Levy, Miltenberg: “10th Circuit Reinstates Lawsuit Alleging Anti-male Bias in DU Sex Assault Investigation,” Colorado Politics

6.18.21

A student expelled from the University of Denver after a sexual assault investigation had his lawsuit against the school reinstated on Tuesday, after the federal appeals court based in Denver determined he had plausibly alleged an anti-male bias in the university’s investigation of the incident. The decision in the case of “John Doe,” as the former student is identified, comes one year after the U.S. Court of Appeals for the 10th Circuit dismissed a similar lawsuit from a male student who also claimed DU’s investigatory process was biased against men and toward women. At the time, a three-judge appellate panel decided that a process generally favoring victims who were largely women did not necessarily equate to discrimination against men.
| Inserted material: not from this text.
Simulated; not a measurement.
{"material": "rock-salt MgO with 4 Be for Mg in 16 formula units, with its cations in a quasi-random order, as a (111) film at 0% biaxial strain", "wanted": "its permittivity, soft modes and gap, as a capacitor's dielectric", "series": ["rock-salt MgO with n times 1 Be for Mg, with its cations in a quasi-random order, as a (111) film at 0% biaxial strain: the share changes", "rock-salt MgO with 4 Be for Mg in 16 formula units, with its cations in a quasi-random order, as a (hkl) film at 0% biaxial strain: the film's plane changes", "rock-salt MgO with 4 Be for Mg in 16 formula units, with its cations in a quasi-random order, as a (111) film under biaxial strain: the strain changes"], "method": "Plane-wave PAW DFT in VASP 6.6.1 (a patched build, r10), at 0 K and without spin, in a neutral periodic cell, Mg₁₂Be₄O₁₆. It has a cutoff of 600 eV, mostly the GW potentials, a correction for Pulay stress, and 16 k-points, moved a quarter of a step off Γ. Its cations' order is the one in that cell whose pair correlations are nearest to a random alloy's. The learned potential PET-MAD searched for distortions from 33 shaken starts, and PBEsol relaxed its lowest 2 minima and went on from the lowest. As the cell repeats, its added Be atoms form endless rows of sites under 4 Å apart. Each functional relaxed the atoms and the lattice itself, and went on downhill wherever a vibration at Γ was unstable, alone or with a strain, whose stiffness was taken from the learned potential. So only distortions with this cell's period were tried. The film is a bulk cell with no surfaces, which can stretch and shear out of its plane. Its strain is counted from the stress-free cell's lattice in the same functional, with the shear that its dopants' order gives it, and is positive in tension. Force constants are by central differences: along all 93 directions in PBEsol, and along the soft and polar ones (9 in r²SCAN+rVV10 and 11 in the LDA) in the others, with PBEsol's between the rest. Optical permittivities and Born charges are by perturbation theory, which VASP doesn't have for meta-GGAs. So each permittivity that is labelled r²SCAN+rVV10 has that functional's structure and forces, but PBEsol's optical part and Born charges on that structure. For fields of 1 MV/cm, the atoms are relaxed at fixed strain under the field's forces on their zero-field Born charges, with the symmetry that the field leaves. Gaps are on a finer mesh through Γ. A hybrid's is for the r²SCAN+rVV10 structure, as PBEsol's gap there plus the hybrid's change from it on a coarse mesh. The dielectric-dependent hybrid is PBE0 with its share of exact exchange set to 1 over PBEsol's mean optical permittivity there.", "definitions": "Permittivities are relative and at fixed strain, for one domain with classical ions at 0 K, and have no part from moving walls, hopping defects or carriers. a, b and c are the conventional axes of the ideal rock-salt structure, as this cell deforms them. Where it shears them, values along a, b and c are along the three perpendicular directions that lie nearest to them. A mean is a third of the trace. A numerical range is for every force constant being 0.1 eV/Å² stiffer or softer, and a permittivity is given as over a value where a direction that carries a dipole is too flat to resolve. The permittivity between two fields is the change in electric displacement over the change in field, each applied to the relaxed cell. An axis's soft mode is the lowest transverse vibration that gives at least a tenth of the ions' permittivity along it, or else the one that gives most. A negative frequency is an imaginary one. A polar distortion is one that allows a polarisation which the ions on their ideal sites wouldn't, and may be only a dopant's off-centring. Shifts are from the nearest ideal sites, less the anions' mean shift. Their polarisation has no part from the electrons, and includes that of the atoms that move around a dopant or vacancy, which isn't ferroelectricity. Space groups hold within 0.012 Å, and coordinations are Hoppe's effective ones. A cell's framework is the bonds of the cations on Mg's sites, up to 1.3 times each one's mean length. The cell counts as its phase while it keeps most of the ideal framework's bonds, gains few others, and keeps roughly its shape, so it may be tilted, distorted, or rebuilt around a dopant.", "known_errors": ["Against measurements, where the first method is judged by marks that were set beforehand. In these checks alone, a cell with any polar distortion counts as having a 1/ε of 0, since none of the measured crystals is ferroelectric.", "1/ε of rock-salt oxides at room temperature, in r²SCAN+rVV10, PBEsol and the LDA: 4 values are off by a mean 20%, 32% and 29%, or with signs −18%, −32% and −27% (mark 20%). That passes.", "1/ε between undoped oxides or their axes, in r²SCAN+rVV10, PBEsol and the LDA: 20 changes are off by 23%, 24% and 25% of their mean size (mark 50%); the sign is right in 20, 20 and 20 of 20 (mark 80%). That passes. Scored again afterwards, with each polar cell's own permittivity: 20 changes are off by 24%, 26% and 25% of their mean size; the sign is right in 20, 19 and 20 of 20.", "1/ε with doping or alloying, in rutile, perovskites and MgO, where Al in rutile has only a sign, in r²SCAN+rVV10, PBEsol and the LDA: 7 changes are off by 132%, 122% and 137% of their mean size (mark 50%); the sign is right in 8, 6 and 7 of 10 (mark 80%). That misses. Scored again afterwards, with each polar cell's own permittivity: 7 changes are off by 62%, 72% and 62% of their mean size; the sign is right in 8, 7 and 7 of 10.", "Anatase's soft mode under strain, with no measurement on strained rutile, in r²SCAN+rVV10, PBEsol and the LDA: 3 changes are off by 113%, 121% and 62% of their mean size (mark 50%); the sign is right in 3, 3 and 3 of 3 (mark 100%). That misses.", "The permittivity in a field has no check against measurements for such oxides.", "Undoped oxides' soft modes at room temperature, in r²SCAN+rVV10, PBEsol and the LDA: 11 values are off by a mean 17%, 27% and 15%, or with signs −14%, −27% and −9% (mark 15%). That misses.", "Lattice constants from rutile to RuO₂, IrO₂ and SnO₂, in r²SCAN+rVV10, PBEsol and the LDA: 6 changes are off by 10%, 17% and 16% of their mean size (mark 20%); the sign is right in 6, 6 and 6 of 6 (mark 100%). That passes.", "Undoped oxides' lattice constants at room temperature, in r²SCAN+rVV10, PBEsol and the LDA: 12 values are off by a mean 0.2%, 0.3% and 1.2%, or with signs −0.2%, −0.3% and −1.2% (mark 0.5%). That passes.", "Undoped oxides' optical permittivity, which for the first method is PBEsol's on its structure, in r²SCAN+rVV10, PBEsol and the LDA: 7 values are off by a mean 15%, 16% and 15%, or with signs 15%, 16% and 15% (mark 10%). That misses.", "Undoped oxides' gaps, mostly optical ones, in HSE06, the dielectric-dependent hybrid, r²SCAN+rVV10, PBEsol and the LDA: 18 values are off by a mean 8%, 6%, 29%, 42% and 40%, or with signs −2.6%, 3.0%, −29%, −42% and −40% (mark 10%); 11 changes are off by 38%, 20%, 38%, 48% and 43% of their mean size (mark 50%); the sign is right in 10, 11, 10, 9 and 10 of 11 (mark 80%). That passes.", "Measured films of about Mg₁₃Be₃O₁₆ have a permittivity of 18 (Lee and others), nearly twice MgO's, which this method misses: r²SCAN+rVV10 gives about 9.6, against MgO's 9.5.", "A finer k-mesh moved a soft mode's force constant by up to 0.1 eV/Å² in rutile, anatase and SrTiO₃, which is about 3% of a permittivity of 100, and 30% of one of 1,000. Equivalent axes can differ by as much. Four cases were repeated whole on finer meshes, which moved their gaps by under 1%.", "In the first 63 repeats in Quantum ESPRESSO, with other potentials, PBEsol's 1/ε differed by a median 3%. Soft crystals differed more: KTaO₃'s permittivity was about 330 here and 2,500 there, and BaO's 109 and 75.", "A doped cell is one arrangement, and not an average over them. In r²SCAN+rVV10, another shape of cell moved the permittivity of rutile Ti₆Al₂O₁₅ along c from 151 to 67. In PBEsol it moved the energy of quasi-random Ti₂Ga₃Ta₃O₁₆ by 75 meV per formula unit, more than its distance from anatase, and its gap from 1.75 to 2.30 eV. Dissolving Al₂O₃ in rutile costs 1.30 eV in its cell of 16 formula units, 20% less than in those of 8, 12 and 24. So the arrangement, and the cell's shape, can decide the sign of a change, and of a trend with the share."], "static_permittivity_normal_to_the_film": {"r²SCAN+rVV10": 9.06, "PBEsol": 9.58, "LDA": 9.13}, "static_permittivity_along_a_b_c": {"r²SCAN+rVV10": [9.63, 9.22, 9.95], "PBEsol": [10.3, 9.8, 10.6], "LDA": [9.92, 9.44, 10.0]}, "mean_static_permittivity": {"r²SCAN+rVV10": 9.6, "PBEsol": 10.2, "LDA": 9.8}, "principal_static_permittivities": {"r²SCAN+rVV10": [8.69, 9.09, 11.0], "PBEsol": [9.16, 9.57, 11.9], "LDA": [8.73, 9.04, 11.6]}, "optical_permittivity_along_a_b_c": {"PBEsol on the r²SCAN+rVV10 structure": [3.18, 3.17, 3.17], "PBEsol": [3.2, 3.19, 3.19], "LDA": [3.15, 3.14, 3.14]}, "normal to the film": {"static_permittivity's_numerical_range": {"r²SCAN+rVV10": [9.01, 9.12], "PBEsol": [9.52, 9.65], "LDA": [9.08, 9.19]}, "permittivity_between_fields_of_±1_MV_per_cm": {"r²SCAN+rVV10": 9.06, "PBEsol": 9.58, "LDA": 9.14}, "polarisation_gained_in_each_field_uC_per_cm2": {"r²SCAN+rVV10": [0.71, 0.71], "PBEsol": [0.76, 0.76], "LDA": [0.72, 0.72]}, "energy_stored_in_each_field_J_per_cm3": {"r²SCAN+rVV10": [0.36, 0.36], "PBEsol": [0.38, 0.38], "LDA": [0.36, 0.36]}}, "soft_mode_along_a_b_c_per_cm": {"r²SCAN+rVV10": [393, 393, 400], "PBEsol": [383, 383, 424], "LDA": [387, 387, 397]}, "its_share_of_the_ions'_permittivity": {"r²SCAN+rVV10": [0.09, 0.13, 0.07], "PBEsol": [0.1, 0.08, 0.06], "LDA": [0.1, 0.17, 0.08]}, "the_cell's_lowest_and_highest_optical_vibration_per_cm": {"PBEsol": [168, 946]}, "gap_eV": {"r²SCAN+rVV10": 5.51, "PBEsol": 4.5, "LDA": 4.85, "HSE06": 6.49, "dielectric-dependent hybrid": 7.9}, "dielectric-dependent_hybrid's_share_of_exact_exchange": 0.315, "space_group": {"r²SCAN+rVV10": "P1, whose arrangement is itself polar", "PBEsol": "P1, whose arrangement is itself polar", "LDA": "P1, whose arrangement is itself polar"}, "a_b_c_A": {"r²SCAN+rVV10": [4.151, 4.143, 4.178], "PBEsol": [4.168, 4.163, 4.197], "LDA": [4.115, 4.114, 4.144]}, "angles_deg": {"r²SCAN+rVV10": [91.5, 91.4, 88.5], "PBEsol": [91.4, 91.3, 88.6], "LDA": [91.4, 91.2, 88.7]}, "volume_per_formula_unit_A3": {"r²SCAN+rVV10": 17.94, "PBEsol": 18.19, "LDA": 17.52}, "mean_polar_shift_of_Mg_along_a_b_c_A": {"r²SCAN+rVV10": [-0.05, -0.045, 0.073], "PBEsol": [-0.051, -0.046, 0.074], "LDA": [-0.047, -0.043, 0.068]}, "polarisation_of_the_ions'_shifts_by_formal_charges_uC_per_cm2": {"r²SCAN+rVV10": 51.8, "PBEsol": 50.6, "LDA": 49.7}, "as_a_film": {"normal_along_a_b_c": [0.57, 0.57, 0.58], "mean_stress_in_the_plane_GPa": {"r²SCAN+rVV10": 0.0, "PBEsol": 0.0, "LDA": 0.0}, "energy_over_the_stress-free_cell_meV_per_formula_unit": {"r²SCAN+rVV10": 0.0, "PBEsol": 0.0, "LDA": 0.0}}, "what_explains_them_in_r²SCAN+rVV10": {"by_element": {"Be": {"mean_bond_A": 1.593, "shortest_bond_A": 1.548, "coordination": 2.9, "largest_shift_A": 0.95, "mean_PBEsol_born_charge_along_a_b_c_e": [1.87, 1.85, 1.82]}, "Mg": {"mean_bond_A": 2.079, "shortest_bond_A": 1.969, "coordination": 5.8, "largest_shift_A": 0.25, "mean_PBEsol_born_charge_along_a_b_c_e": [1.98, 1.97, 1.98]}, "O": {"largest_shift_A": 0.3, "mean_PBEsol_born_charge_along_a_b_c_e": [-1.95, -1.94, -1.94]}}, "framework's_bonds": {"ideal": 96, "lost": 12, "new": 0}, "valence_edge": {"over_the_mean_potential_at_the_oxygen_cores_eV": 121.52, "elements'_shares": {"O": 0.97}}, "conduction_edge": {"over_the_mean_potential_at_the_oxygen_cores_eV": 127.03, "elements'_shares": {"O": 0.51, "Mg": 0.33, "Be": 0.16}}}, "changes": {"from": "rock-salt MgO with 4 Be for Mg in 16 formula units, with its cations in a quasi-random order, stress-free", "1000 over the mean static permittivity": {"r²SCAN+rVV10": 0.0, "PBEsol": 0.1, "LDA": 0.0, "methods_agree_on_the_sign": "too close to tell"}, "the gap, in eV": {"r²SCAN+rVV10": 0.0, "PBEsol": 0.0, "LDA": 0.0, "HSE06": 0.0, "dielectric-dependent hybrid": 0.0, "methods_agree_on_the_sign": "too close to tell"}}, "r²SCAN+rVV10_structure": {"cell_A": [[4.155, 4.141, 4.075], [4.252, 4.249, -4.28], [-4.048, 4.142, -4.183]], "fractional_positions": {"Be": "0.2250 0.9210 0.7448; 0.9968 0.9146 0.9790; 0.9861 0.6458 0.7494; 0.7594 0.3907 0.7654", "Mg": "0.0095 0.2615 0.2434; 0.2509 0.2344 0.0048; 0.0000 0.4956 0.4968; 0.4899 0.2496 0.7561; 0.2597 0.5040 0.2473; 0.2539 0.7645 0.4918; 0.5077 0.0064 0.5128; 0.7638 0.0123 0.2529; 0.7650 0.2455 0.5060; 0.5058 0.7677 0.2567; 0.4987 0.5087 0.9989; 0.7325 0.7627 0.9917", "O": "0.0129 0.0178 0.5013; 0.9742 0.2794 0.7474; 0.0026 0.5214 0.9868; 0.5168 0.0088 0.0191; 0.2704 0.0061 0.2687; 0.5190 0.5025 0.5231; 0.0097 0.7744 0.2230; 0.2257 0.5178 0.7476; 0.2499 0.2786 0.4866; 0.5092 0.2629 0.2532; 0.7559 0.0108 0.7647; 0.4580 0.7881 0.7547; 0.2342 0.7857 0.9869; 0.7473 0.5137 0.2470; 0.7383 0.2838 0.9837; 0.7714 0.7632 0.5085"}}, "notes_on_the_results": {"doubts": ["The dopants have one of several orientations to the film, the same at every strain. In the stress-free cell, PBEsol's permittivity is 9.59 normal to this plane, and 9.59 to 11.9 over the planes that are equivalent without dopants or distortions."]}, "run_times": ["a search with the learned potential PET-MAD, 2 runs (32 atoms): 82 to 123 s each on 16 vCPUs (AMD EPYC, Intel Xeon).", "PBEsol relaxation in VASP, 7 runs (32 atoms): 66 to 115 s each on 32 vCPUs (AMD EPYC, Intel Xeon).", "PBEsol forces on displaced atoms in VASP, 28 runs (32 atoms): 299 to 779 s each on 32 vCPUs (AMD EPYC, Intel Xeon).", "r²SCAN+rVV10 relaxation in VASP, 2 runs (32 atoms): 458 to 549 s each on 32 vCPUs (AMD EPYC).", "PBEsol permittivity and Born charges by perturbation theory in VASP, 3 runs (32 atoms): 184 to 281 s each on 32 vCPUs (AMD EPYC, Intel Xeon).", "r²SCAN+rVV10 forces on displaced atoms in VASP, 12 runs (32 atoms): 187 to 558 s each on 32 vCPUs (AMD EPYC, Intel Xeon).", "r²SCAN+rVV10 relaxation under constant forces in VASP, 2 runs (32 atoms): 369 to 424 s each on 32 vCPUs (AMD EPYC).", "r²SCAN+rVV10 levels on a fine mesh in VASP (32 atoms): 135 s on 32 vCPUs (AMD EPYC).", "PBEsol relaxation under constant forces in VASP, 2 runs (32 atoms): 57 to 72 s each on 32 vCPUs (AMD EPYC, Intel Xeon).", "PBEsol levels on a fine mesh in VASP, 3 runs (32 atoms): 98 to 128 s each on 32 vCPUs (AMD EPYC).", "LDA relaxation in VASP, 2 runs (32 atoms): 92 to 110 s each on 32 vCPUs (AMD EPYC).", "LDA forces on displaced atoms in VASP, 6 runs (32 atoms): 156 to 405 s each on 32 vCPUs (AMD EPYC, Intel Xeon).", "LDA permittivity and Born charges by perturbation theory in VASP (32 atoms): 279 s on 32 vCPUs (AMD EPYC).", "LDA relaxation under constant forces in VASP, 2 runs (32 atoms): 90 to 180 s each on 32 vCPUs (AMD EPYC).", "LDA levels on a fine mesh in VASP (32 atoms): 87 s on 32 vCPUs (Intel Xeon).", "HSE06 single point in VASP, 2 runs (32 atoms): 407 to 606 s each on 32 vCPUs (AMD EPYC).", "dielectric-dependent hybrid single point in VASP (32 atoms): 522 s on 32 vCPUs (AMD EPYC)."]}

By contrast, the ruling in the current case hinged on specific allegations of the university’s uneven treatment of Doe and his female accuser during the inquiry. “While a one-sided investigation, standing alone, might only raise a reasonable inference of anti-complainant bias,” wrote Chief Judge Timothy M. Tymkovich in the 10th Circuit’s June 15 opinion, “where there is a one-sided investigation plus some evidence that sex may have played a role in a school’s disciplinary decision, it should be up to a jury to determine whether the school’s bias was based on a protected trait.” Chloe M. Neely, an attorney with The Fierberg National Law Group who represents victims of school-related violence, said the Doe decision signifies a shift in how courts are beginning to handle cases under Title IX, the federal civil rights law that forbids discrimination in educational programs on the basis of sex … Adrienne Levy, a New York-based lawyer representing Doe in the current University of Denver case, said she believed her client’s appeal was successful partly because of the amount of evidence presented, as well as how precisely it suggested a sex-based bias. “The statistics presented here did not represent a simple gender disparity in who is a complainant and who is a respondent,” Levy said. “They showed disparities in how DU handled complaints brought by women versus complaints brought by men, as well as disparities in how it treated complaints against women versus complaints against men.”